YOUR OBJECTIVE: Among the records that follow, set down only the lines from the one containing "We ran PBE on Ni2InSb" to the one containing "We ran PBE on Na2MgC2O6", both included, exactly.

——————————

Computed values

We ran rev-vdW-DF2//r2SCAN+rVV10 on bis(cyclopentadienyl)ruthenium adsorbed on a full inhibitor layer of acetylacetone (enol) (bound by Hacac + NH2* → C5H7O2* + NH3; 3.4 per nm²) on amorphous Si3N4 with 4.3 NH2 and 4.3 NH per 100 Å² of surface (1.16 nm² surface unit cell) (remark: not checked against measurements; one patch of a glass that a learned potential made; the slab has a lower form) and found that its molecular adsorption energy (negative if bound) is -0.55 eV.
We ran r2SCAN+SOC + Boltzmann transport with a constant relaxation time on YPtSi in Pnma (r2SCAN structure, axes b < a < c) (remark: the same calculation in r2SCAN missed its lab check on Hall coefficients for a constant mean free path; a component's sign depends on the scattering that is assumed; so anisotropic that a polycrystal's value can lie far from the mean) and found that its ordinary weak-field Hall coefficient at 295 K (negative if electron-like) (field along a) is 6.66 ×10⁻¹⁰ m³/C, its ordinary weak-field Hall coefficient at 295 K (negative if electron-like) (field along b) is -0.801 ×10⁻¹⁰ m³/C, its ordinary weak-field Hall coefficient at 295 K (negative if electron-like) (field along c) is 4.18 ×10⁻¹⁰ m³/C and its ordinary weak-field Hall coefficient at 295 K (negative if electron-like) (averaged over directions) is 3.35 ×10⁻¹⁰ m³/C.
We ran r2SCAN+rVV10 on the band of the bend of OH bonded to two Ga (the 6th highest in wavenumber of 6 such; 2 modes per cell) on hydroxylated β-Ga2O3(010), with 5.8 terminal OH and 5.8 bridging OH per nm² (1.4 nm² cell) (remark: noisy force constants) and found that its share of the named motion in the band is 62 %.
When a hydroxyl's O at interstitial H (charge +1) in InGaZnO4 (amorphous, low density, 4.75 g/cm³) is calculated with LAK with a full core hole on r2SCAN geometries (remark: such values missed their lab check; a learned potential made the glass; some sites include a lasting rearrangement of the glass), the onset of the O K-edge absorption (where the cross-section reaches 0.25 Mb, with 1 eV broadening, calibrated to ZnO's measured peak, mean over the 6 sites where it's bonded to 1 In and 2 Zn) is 533.33 eV, the centroid of the O K-edge absorption (over 528 to 548 eV, with 1 eV broadening, calibrated to ZnO's measured peak, mean over 16 sites) is 539.10 eV, the centroid of the O K-edge absorption (over 528 to 548 eV, with 1 eV broadening, calibrated to ZnO's measured peak, lowest of 16 sites) is 538.58 eV, the centroid of the O K-edge absorption (over 528 to 548 eV, with 1 eV broadening, calibrated to ZnO's measured peak, highest of 16 sites) is 539.59 eV, the scatter (1σ) of the centroid of the O K-edge absorption (over 16 sites) is 0.32 eV and the centroid of the O K-edge absorption (over 528 to 548 eV, with 1 eV broadening, calibrated to ZnO's measured peak, mean over the 3 sites where it's bonded to 2 In) is 538.98 eV.
When subsurface O migration toward the (100) surface of Pd (absorbed O (up to 2.15 Å deep) to adsorbed, each in its lowest-energy site, 1.6 atoms/nm²) is calculated with rev-vdW-DF2, the overall barrier (without zero-point energy) is 0.07 eV, the zero-point correction to the barrier is -0.02 eV and the rate prefactor (300 °C) is 7.5e+12 s⁻¹.
When the vacancy–fluorine complex (V_{O}–F_{O}) in monoclinic HfO2 (charge 0, spin 1/2, on the O site with 4 Hf at a mean 2.20 Å and the O site with 3 Hf at a mean 2.08 Å, about C1 symmetry, nucleus: Hf with 7 O at 2.04 to 2.26 Å, 5.75 Å from the atom with the most spin) is calculated with HSE, the net spin on the atom (in its Voronoi cell) is 0.008 electrons, the net s spin on the atom (in its PAW sphere) is 0.001 electrons and the net d spin on the atom (in its PAW sphere) is 0.007 electrons.
We ran PBE0-D3(BJ)//ωB97X-D3(BJ) on the gas-phase ion-pair formation e⁻ + Sn(SH)4 → Sn(SH)3⁺ + SH⁻ + e⁻ (remark: not checked against measurements) and found that its thermochemical threshold energy at 0 K is 7.85 eV.
When the gas-phase reaction AlMe2Cl → AlMe2 + Cl is calculated with a collision-limit estimate on ωB97M(2)//PBE0-D3(BJ) (remark: not checked against measurements), the log10 of an upper bound on the high-pressure rate constant in s⁻¹ (200 °C) is -40.2, the log10 of an upper bound on the high-pressure rate constant in s⁻¹ (300 °C) is -30.3 and the log10 of an upper bound on the high-pressure rate constant in s⁻¹ (400 °C) is -23.3.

Simulation summary

We ran PBE on CoHgPb4 (space group I422) and found that its volume is 26.1 Å³/atom.
When MgPbO2 (space group P4mm) is calculated with r2SCAN, the hole mass (harmonic mean over directions) is 1.300 m_e.
When unstrained InSe (hexagonal) is measured, the band gap is 1.32 eV (30 K). When monoclinic indium monoselenide (space group C2/m) (biaxially strained by +1.5% in the (010) plane) is calculated with HSE06@PBE, the calculated band gap is 0.97 eV.
When Zn2SeTe (space group R3m) is calculated with PBEsol, the lattice constant a is 4.145 Å, the lattice constant c is 20.29 Å, the density is 5.568 g/cm³, the mean distance to the nearest neighbour is 2.490 Å, the shortest distance from Se to its first shell of neighbours is 2.437 Å and the longest distance from Se to its first shell of neighbours is 2.502 Å.
We ran SCAN on CSiO4 (space group P-3m1) (remark: doubtful) and found that its hole mass (harmonic mean over directions) is 1.280 m_e.
Experimentally, unstrained RuSi (P213) has a band gap of 0.26 eV (electrical transport). When B20 ruthenium monosilicide (uniaxial strain ε = +3% along [111]) is calculated with PBE, the calculated band gap is 0.17 eV.
In experiments on ZnSe (F-43m), the formation enthalpy is -163 kJ/mol (298 K). When wurtzite zinc selenide is calculated with r2SCAN+D4 (remark: doubtful: it includes the strain energy of another functional's geometry), the formation energy is -0.84 eV/atom.
We ran r2SCAN on PbGe3O8 (space group Cmmm) and found that its calculated band gap is 1.03 eV.
When TlO4Cl (space group F-43m) (+2.25% biaxial strain in the (110) plane, other dimensions held) is calculated with SevenNet-l3i5 (machine-learned potential), the energy relative to the unstrained cell is 1.757 meV/atom and the mean in-plane stress, positive in tension is 0.587 GPa.
We ran PBEsol on a two-dimensional crystal of antimony selenide (both in-plane lattice constants changed by +2%) and found that its mean distance to the nearest neighbour is 2.688 Å, its height between the outermost atoms is 5.807 Å, its shortest distance from Sb to its first shell of neighbours is 2.602 Å and its longest distance from Sb to its first shell of neighbours is 3.034 Å.
We ran AM05 on BiAlS3 (space group P21/m) (remark: doubtful: it includes the strain energy of another functional's geometry) and found that its formation energy is -0.69 eV/atom.
When SbTe (space group Fm-3m) is calculated with PBEsol, the volume is 30.3 Å³/atom.
When magnesium metasilicate (space group Cm) (biaxially strained by -1.5% in the (100) plane) is calculated with PBEsol, the longest distance from Mg to its first shell of neighbours is 2.273 Å and the strain normal to the (100) plane is 4.662 %.
We ran LDA on SnBi2S6 (space group R3) (remark: doubtful: it includes the strain energy of another functional's geometry) and found that its formation energy is -0.23 eV/atom.
We ran rVV10 on lead iron tantalate (space group Pmm2) (remark: not the ground state) and found that its volume is 13.3 Å³/atom.
Measurements on unstrained SiO2 (amorphous, fused silica) find a band gap of 9.0 eV (298 K). We ran SCAN on silica (space group Cc) (shear strain of +3.6% between the [100] and [010] directions) and found that its calculated band gap is 6.22 eV.
We ran PBEsol on CdZnS2 (space group P-4m2) (biaxially strained by +0.75% in the (001) plane) and found that its calculated band gap is 1.38 eV.
When Pd2HgFeO4 (space group C2/m) is calculated with LDA, the density is 8.901 g/cm³, the mean distance to the nearest neighbour is 1.936 Å, the lattice constant a is 11.93 Å, the lattice constant b is 2.773 Å, the lattice constant c is 6.034 Å and the β of the conventional cell is 94.37 °.
Measurements on PbS0.5Se0.5 (alloy, Fm-3m) find a band gap of 0.33 eV (300 K). We ran GW (G0W0@PBE) on Pb2SSe (space group R-3m) and found that its calculated smallest direct gap is 0.636 eV.
When a two-dimensional crystal of GeBiSbTe4 (uniaxial strain εyy = +1%, y in-plane and ⊥ shortest lattice vector) is calculated with LDA, the ionization potential is 5.23 eV.
We ran rev-vdW-DF2 on monoclinic zirconia (biaxially strained by +1.6% in the (010) plane, cell otherwise fixed) (remark: doubtful) and found that its electron effective mass is 2.38 m_e.
We ran PBE on Ni2InSb (space group Immm) (at a pressure of 2 GPa) and found that its calculated band gap is 0.00 eV.
We ran PBE on Na2MgC2O6 (space group R-3) (at a pressure of 5 GPa) (remark: without LO-TO splitting) and found that its highest zone-center phonon is 1435 cm-1.
Measurements on Pt (Fm-3m) find a volume of 15.09 Å³/atom (diffraction). When fcc platinum is calculated with LAK, the volume is 16.1 Å³/atom.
{"formula": "ZrTi₃As₂", "sg": "I4/mmm", "xc": "GGA-PBEsol", "formation energy per atom [eV atom⁻¹]": -1.0}
{"formula": "TiRhGa", "sg": "F-43m", "xc": "r²SCAN, for the best-conducting or the mean polarisation", "lowest plasmon energy (best-conducting or mean polarization) [eV]": 14.49}
{"formula": "V₂MoO₈", "sg": "Pmn2₁", "xc": "r2SCAN meta-GGA", "remark": "without LO-TO splitting", "ω_max(Γ) [cm-1]": 1022}
{"formula": "ScOCl", "sg": "R-3m", "xc": "r2SCAN meta-GGA", "computed band gap E_g [eV]": 4.0}
{"formula": "CsNaAc₂O₄", "sg": "P3m1", "xc": "GGA-PBEsol", "density ρ [g/cm^3]": 7.10}
{"formula": "Y₆C₃I₇", "sg": "Cm", "xc": "r²SCAN+rVV10", "density ρ [g/cm^3]": 5.36, "ΔE vs. competing phases [meV/atom]": 16, "energy of cohesion [eV atom⁻¹]": 4.95, "density of states at the Fermi level [per eV per atom]": 0.21}
{"formula": "monoclinic Cu2SiS3", "sg": "Cc", "xc": "r2SCAN meta-GGA", "maximum eigenvalue of the hole effective-mass tensor [mₑ]": 2.82, "splitting between the top two valence bands at the VBM [eV]": 0.13, "minimum CB to CB+1 separation ΔE_min around the CBM [eV]": 0.54, "minimum splitting between the top two valence bands near the VBM [eV]": 0.06}
{"formula": "Sc₂GaO₃(BO₃)", "sg": "P2₁/m", "case": "temperature: 300", "xc": "r2SCAN meta-GGA", "four-phonon (4ph) share of scattering among the phonons responsible for heat transport at room temperature from the Peierls–Boltzmann equation in r2SCAN [%]": 5, "phonon MFP at 50% of cumulative κ_L at room temperature from the Boltzmann transport equation with r2SCAN [nm]": 41.5}
{"formula": "Rb₂SeCl₆", "sg": "Fm-3m", "xc": "a fit to the RPA's screening (on r²SCAN's bands)", "inverse range of the dielectric screening [Å⁻¹]": 1.25}
{"formula": "alpha-Al2O3", "sg": "R-3c", "xc": "HSE06, on the structure from r²SCAN, of the electrons alone, at long wavelengths", "refractive index from the HSE06 hybrid functional": 1.745, "birefringence at the HSE06 level": 0.007, "observed": "refractive index 1.77 (corundum, 298 K), size of the birefringence 0.008 (sapphire, single crystal, at 1053 nm)"}
{"formula": "Li₂Mg₂HgCd₅", "sg": "P2₁/m", "xc": "r²SCAN, from the optical spectrum", "conduction-electron plasma energy [eV]": 6.41}
{"formula": "half-Heusler LuPdBi", "sg": "F-43m", "xc": "r2SCAN meta-GGA", "width of the photon-energy interval showing hyperbolic behaviour [eV]": 0.00, "chroma C*": 3, "CIELAB L*": 73, "red–green coordinate a*": 0.00, "CIE 1976 colour parameter b*": -3, "solar absorptance of a flat surface [%]": 55}
{"formula": "Mg₂ZnIn", "sg": "P4/mmm", "xc": "GGA-PBEsol", "magnetic moment [μB/atom]": 0.0}
{"formula": "Rb₂Zn₂TeS₄", "sg": "C2/m", "xc": "r²SCAN+rVV10", "formation energy per atom [eV atom⁻¹]": -0.9}
{"formula": "Mg₂CdMoO₆", "sg": "R3", "case": "gap: HSE06, wavelength: 589, thickness: 500", "xc": "r²SCAN with independent particles and HSE06's gap", "high-frequency dielectric constant ε_∞ in the independent-particle approximation": 5.01}
{"formula": "CuTaCl₆", "sg": "R-3", "xc": "HSE06 hybrid DFT", "computed smallest direct gap [eV]": 2.23}
{"formula": "SrAl₂As₂", "sg": "P6₃/mmc", "xc": "r²SCAN+rVV10", "magnetic moment [μB/atom]": 0.0}
{"formula": "IrO₂Cl", "sg": "Cmcm", "xc": "r2SCAN meta-GGA", "density ρ [g/cm^3]": 6.30, "ΔE vs. competing phases [meV/atom]": 145, "energy of cohesion [eV atom⁻¹]": 4.12, "density of states at the Fermi level [per eV per atom]": 0.63}
{"formula": "ThB12", "sg": "Fm-3m", "xc": "r2SCAN meta-GGA", "incompressibility [GPa]": 235}
{"formula": "beta1-NiZn", "xc": "r2SCAN meta-GGA", "smallest principal value of the phonon-limited resistivity tensor at room temperature [uOhm cm]": 2.55, "ratio of the resistivity along the least conductive direction to that along the most conductive": 1.95, "Ziman resistivity ρ_e-ph at T = 77 K (r²SCAN) [uOhm cm]": 0.59, "temperature coefficient of resistivity (TCR) due to electron-phonon scattering at room temperature, calculated with r2SCAN [% per K]": 0.361, "Drude relaxation time at room temperature (r2SCAN) [fs]": 31.0, "unscreened plasma frequency ω_p from the r²SCAN functional [eV]": 6.47}
{"formula": "IrPS", "sg": "Pmn2₁", "case": "start: r²SCAN", "xc": "G0W0@r²SCAN", "minimum direct G0W0 band gap (r2SCAN starting point) [eV]": 2.29, "energy difference between the lowest direct and fundamental quasiparticle gaps (G₀W₀, r²SCAN starting point) [eV]": 0.42}
{"formula": "α-Hg₂MoO₄", "xc": "r²SCAN+rVV10", "formation energy per atom [eV atom⁻¹]": -1.4}
{"formula": "TiPN₃", "sg": "P2₁", "xc": "r2SCAN meta-GGA", "computed smallest direct gap [eV]": 1.95}
{"formula": "SbSeI", "sg": "C2/m", "xc": "r²SCAN+rVV10", "density ρ [g/cm^3]": 5.34, "energy of cohesion [eV atom⁻¹]": 2.66, "observed": "SbSeI (Pnma): density 5.88 g/cm³ (298 K, X-ray)"}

Computed values

r2SCAN gives VWP2 (space group Pmc21) a vanadium electric field gradient (Vzz) of 2.61 ×10²¹ V/m², an EFG asymmetry parameter η at the V site of 0.82, a V NQCC (absolute value) of 3.28 MHz, a highest nuclear quadrupole resonance frequency of vanadium of 0.654 MHz, a tungsten electric field gradient (Vzz) of 17.2 ×10²¹ V/m² and an EFG asymmetry parameter η at the W site of 0.29. r2SCAN+rVV10 predicts that Sr2ScHfAs4 (space group P2/m) has a scandium electric field gradient (Vzz) of 0.42 ×10²¹ V/m², an EFG asymmetry parameter η at the Sc site of 0.85, a Sc NQCC (absolute value) of 2.22 MHz, a highest nuclear quadrupole resonance frequency of scandium of 0.438 MHz, a hafnium electric field gradient (Vzz) of -2.93 ×10²¹ V/m² and an EFG asymmetry parameter η at the Hf site of 0.88. r2SCAN predicts that Bi₄V₂O₁₁ (space group P1̄) has a vanadium electric field gradient (Vzz) of -3.56 ×10²¹ V/m², an EFG asymmetry parameter η at the V site of 0.49, a V NQCC (absolute value) of 4.48 MHz and a highest nuclear quadrupole resonance frequency of vanadium of 0.935 MHz. r2SCAN+rVV10 gives Ga₂GeSb (space group I4̄2d) a gallium electric field gradient (Vzz) of -3.96 ×10²¹ V/m², an EFG asymmetry parameter η at the Ga site of 0.81, a Ga NQCC (absolute value) of 16.4 MHz, a highest nuclear quadrupole resonance frequency of gallium of 9.03 MHz, a germanium electric field gradient (Vzz) of -0.65 ×10²¹ V/m² and an EFG asymmetry parameter η at the Ge site of 0.00. r2SCAN+U gives CsRb₂CrF₆ (space group P1̄) a cesium electric field gradient (Vzz) of -7.06 ×10²¹ V/m², an EFG asymmetry parameter η at the Cs site of 0.94, a Cs NQCC (absolute value) of 0.585 MHz, a highest nuclear quadrupole resonance frequency of cesium of 0.114 MHz, a rubidium electric field gradient (Vzz) of -2.60 ×10²¹ V/m² and an EFG asymmetry parameter η at the Rb site of 0.93. r2SCAN gives Ni₄CuGe (space group C2/m) a copper electric field gradient (Vzz) of 3.69 ×10²¹ V/m², an EFG asymmetry parameter η at the Cu site of 0.66, a Cu NQCC (absolute value) of 19.6 MHz, a highest nuclear quadrupole resonance frequency of copper of 10.5 MHz, a germanium electric field gradient (Vzz) of 3.51 ×10²¹ V/m² and an EFG asymmetry parameter η at the Ge site of 0.08. r2SCAN+U predicts that Bi₂ZnCrO₆ (space group P1) has a zinc electric field gradient (Vzz) of 4.58 ×10²¹ V/m², an EFG asymmetry parameter η at the Zn site of 0.72, a Zn NQCC (absolute value) of 13.5 MHz, a highest nuclear quadrupole resonance frequency of zinc of 3.74 MHz, a chromium electric field gradient (Vzz) of -7.33 ×10²¹ V/m² and an EFG asymmetry parameter η at the Cr site of 0.60. r2SCAN+rVV10 gives C₁₄H₁₉BF₂O₃ (space group P1̄) a boron electric field gradient (Vzz) of 0.53 ×10²¹ V/m², an EFG asymmetry parameter η at the B site of 0.12, a B NQCC (absolute value) of 0.519 MHz and a highest nuclear quadrupole resonance frequency of boron of 0.260 MHz. r2SCAN+U predicts that BaCu₂Ge₃O₉·H₂O (space group Cmcm) has a barium electric field gradient (Vzz) of -11.9 ×10²¹ V/m², an EFG asymmetry parameter η at the Ba site of 0.22, a Ba NQCC (absolute value) of 68.1 MHz, a highest nuclear quadrupole resonance frequency of barium of 34.3 MHz, a copper electric field gradient (Vzz) of -12.7 ×10²¹ V/m² and an EFG asymmetry parameter η at the Cu site of 0.13. r2SCAN+rVV10 predicts that Cs₄RbK₃I₈ (space group R3̄m) has a rubidium electric field gradient (Vzz) of 1.10 ×10²¹ V/m², an EFG asymmetry parameter η at the Rb site of 0.00, a Rb NQCC (absolute value) of 3.54 MHz, a highest nuclear quadrupole resonance frequency of rubidium of 1.77 MHz, a potassium electric field gradient (Vzz) of 0.34 ×10²¹ V/m² and an EFG asymmetry parameter η at the K site of 0.35. r2SCAN+rVV10 gives SrAg₂TeSe₄ (space group Imma) a strontium electric field gradient (Vzz) of -1.03 ×10²¹ V/m², an EFG asymmetry parameter η at the Sr site of 0.69, a Sr NQCC (absolute value) of 7.58 MHz, a highest nuclear quadrupole resonance frequency of strontium of 1.21 MHz, a tellurium electric field gradient (Vzz) of -4.41 ×10²¹ V/m² and an EFG asymmetry parameter η at the Te site of 0.29. r2SCAN predicts that Ba₂CaPt₉ (space group R3̄m) has a barium electric field gradient (Vzz) of -1.95 ×10²¹ V/m², an EFG asymmetry parameter η at the Ba site of 0.00, a Ba NQCC (absolute value) of 11.1 MHz, a highest nuclear quadrupole resonance frequency of barium of 5.56 MHz, a calcium electric field gradient (Vzz) of 3.57 ×10²¹ V/m² and an EFG asymmetry parameter η at the Ca site of 0.00.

crystal, space group, system, method, remark, result
single Si vacancy at the mixed Si/Ti-terminated TiSi(001) surface (FeB type), -, "bulk-truncated surface, most stable termination", r2SCAN, not checked against measurements; may include the magnetism of the slab's underside; uses lower magnetic states in which it wasn't relaxed; this ideal face wouldn't be stable in equilibrium, "Vineyard prefactor for hopping across [010] 260 THz; magnitude of the imaginary frequency at the saddle point, across [010] 3.3 THz"
F_O defect in a-In-Ga-Zn-O with a cation ratio of In:Ga:Zn = 1:3:2, -, "charge +1, as a fluoride ion, with F bonded to Ga at 1.88 Å, Zn at 2.20 Å, Zn at 2.21 Å, Zn at 2.24 Å", r2SCAN, a learned potential made the glass, highest harmonic wavenumber of the defect with the host atoms frozen 445 cm-1; Bader partial charge on that fluorine -0.79 e
"one Ti atom on free-standing monolayer 1H-MoS2 with one S vacancy in the top face, under 6% biaxial tensile strain", -, "relaxed adsorption geometry, approach from above", r2SCAN+rVV10, -, Bader charge of Ti 1.30 e; local magnetic moment on the Ti atom from Hirshfeld partitioning 0.07 μ_B; total magnetic moment 2 μ_B; shortest Ti–S distance d_min 2.48 Å; shortest Ti–Mo distance d_min 2.57 Å
gaseous Co(CO)4, -, 10 Pa in 100 Pa of N2, ωB97M(2)//PBE0-D3(BJ), not checked against measurements; far from the other functionals, log10 of the thermodynamic equilibrium fraction of formula units found as monomers at T = 100 °C -9.5; log10 of the thermodynamic equilibrium fraction of formula units found as monomers at T = 200 °C -5.9; log10 of the thermodynamic equilibrium fraction of formula units found as monomers at T = 300 °C -3.5; log10 of the thermodynamic equilibrium fraction of formula units found as monomers at T = 400 °C -1.8
V3B2, "P4/mbm, tetragonal", "(101)-oriented single crystal, current in the (101) plane at 90° to [010], completely diffuse boundary scattering at the surfaces", r2SCAN + a Boltzmann size-effect model, not checked against measurements; its bulk resistivity comes from a calculation that missed its lab check, electrical resistivity as a 5 nm thin film at 295 K 27.5 μΩ cm; electrical resistivity as a 10 nm thin film at 295 K 19.3 μΩ cm; electrical resistivity as a 20 nm thin film at 295 K 14.9 μΩ cm
Sn_Ru defect 4.3 Å beneath the Al-terminated (100) surface of RuAl, -, -, BEEF-vdW on rescaled rev-vdW-DF2 geometries, the same calculation in rev-vdW-DF2 missed its lab check on pure metals, substitutional energy of Sn at the Ru site (reference states: crystalline α-Sn and Ru) 1.34 eV
CH4N2S binding to [Ga(H2O)6]³⁺ in water (giving [Ga(CH4N2S)(H2O)5]³⁺ + H2O), -, "ligand, in any protonation state: thiourea", PBE0-D3(BJ)/SMD//B3LYP-D4 with 12 explicit outer waters, the same calculation in ωB97M-V/SMD missed its lab check; the method's mean absolute error on like measurements is 2.2 log units; a structure keeps a stray imaginary mode, log10 of the stability constant at 25 °C -2.5
amorphous SiCN:H with a hydrogen content of 39 at.% (simulation cell Si36N22C28H54), -, one HCl molecule, transition-state theory on rev-vdW-DF2 on r2SCAN+rVV10 geometries, "not checked against measurements; the glass is a bond-switching model; may hold only below about 10^4 Pa; for the intact gas, which may also react with the glass; uncertain by an order of magnitude or more; a real film may be far more permeable; in some cells what the saddle joins is unconfirmed, or the top is approximate, as no saddle converged, or the gas reacts beyond the saddle, or one of the path's saddles is unconfirmed, so the barrier may be too low", "log₁₀[P/(mol m⁻¹ s⁻¹ Pa⁻¹)] for the dilute gas at 25 °C, 5-cell median -28.4"
Cl_O defect in melt-quenched amorphous InGaZnO4 (quench rate: 3 K/ps), -, "O site with Zn–O = 1.99 Å and In–O = 2.03, 2.05 Å before defect formation", r2SCAN, a learned potential made the glass; not checked against measurements; one site in one model; in a larger cell the conduction band may take its electrons; includes a lasting rearrangement of the glass, trap depth Ec − Et (-/+) -0.92 eV
"amorphous mixed oxide of indium, gallium and zinc in the atomic proportions 2:1:1", -, "O atom (bonded to 2 In, 1 Ga and 1 Zn; 3.48 Å from the defect) at an O vacancy (charge +2; the missing O was bonded to 1 In, 1 Ga and 2 Zn; nearest metals Zn at 1.9 Å, Ga at 2.0 Å, In at 2.0 Å, Zn at 2.7 Å and Zn at 3.7 Å)", r2SCAN, such values missed their lab check; a learned potential made the glass; includes a lasting rearrangement of the glass, electric quadrupole coupling constant C_Q of the O-17 nucleus -2.18 MHz; asymmetry parameter η of the electric field gradient tensor 0.76
gas-phase reaction Ni(MeCp)(allyl) → Ni(MeCp) + allyl, -, -, PBE0-D3(BJ), -, "shortest Ni-C bond to the ligand that leaves, measured in the reactant before dissociation 1.918 Å; longest Ni–C distance to the leaving group in the reactant 1.977 Å; total WMBO to the leaving ligand 1.34; net charge on the dissociating ligand in the undissociated reactant from Bader analysis -0.23 e; electronic dissociation energy with fragments kept at their geometries in the reactant 362 kJ/mol"
near-interface V_Ge in a SiO2/Si0.75Ge0.25(001) stack (Si0.75Ge0.25 strained to the Si lattice), -, "7.7 Å deep in Si0.75Ge0.25 from interface 1, site coordinated by 1 Ge and 3 Si", HSE06, one site in one model; shallow levels aren't counted, lowest-energy charge state with the Fermi level at the Si0.75Ge0.25 valence band edge 0.00 e; stable charge state for the Fermi level at the Si0.75Ge0.25 conduction band minimum -2 e
"Gd–Sc co-doped polar o-phase HfO2 (Pca2_1) with Gd on 3.12% and Sc on 3.12% of cation sites, compensated by vacancies on 1.56% of O sites", -, "cell relaxed to zero stress, single Hf30GdScO63 SQS, all units switched together via the tetragonal structure", HSE06 on r2SCAN+rVV10 geometries, 4f levels left out, calculated bandgap (at the transition state) 5.54 eV
LiNbO3, R3c, "LiNbO3-type structure, in shear on (11-20) along [1-100], other stresses relaxed", PBEsol, -, true shear stress τ at γ = 19.2% 8.87 GPa; true shear stress τ at γ = 21% 6.08 GPa
pseudomorphic Ag on clean Ti-terminated TiN(111), -, 3 ML, r2SCAN+rVV10, the slab's magnetism may be an artefact, "work function, φ 4.33 eV; shortest distance between the first layer and substrate Ti atoms 2.87 Å; QTAIM (Bader) charge per atom of the first layer -0.45 e; magnitude of the Hirshfeld spin moment per top-layer atom 0.00 μ_B; surface-layer d-band centre with respect to the Fermi level -4.28 eV"
zinc blende Ge0.5Si0.5, -, "In at the Ge position, ordered structure, -1 charge state, defect concentration 1×10²⁰ cm⁻³, electron-phonon scattering neglected", PBEsol (partly with r2SCAN force constants) + T-matrix and Boltzmann transport, "the same calculation in r2SCAN missed its lab check on dopants that give free carriers; the real, disordered material conducts heat much less well", mean defect-induced phonon scattering rate at 0.5 THz 0.0099 ns⁻¹; mean defect-induced phonon scattering rate at 1 THz 0.21 ns⁻¹; mean defect-induced phonon scattering rate at 1.5 THz 2.5 ns⁻¹; mean defect-induced phonon scattering rate at 2 THz 92 ns⁻¹; mean defect-induced phonon scattering rate at 3 THz 52 ns⁻¹; mean defect-induced phonon scattering rate at 4 THz 49 ns⁻¹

——————————

RESPONSE TO THIS EXERCISE:
We ran PBE on Ni2InSb (space group Immm) (at a pressure of 2 GPa) and found that its calculated band gap is 0.00 eV.
We ran PBE on Na2MgC2O6 (space group R-3) (at a pressure of 5 GPa) (remark: without LO-TO splitting) and found that its highest zone-center phonon is 1435 cm-1.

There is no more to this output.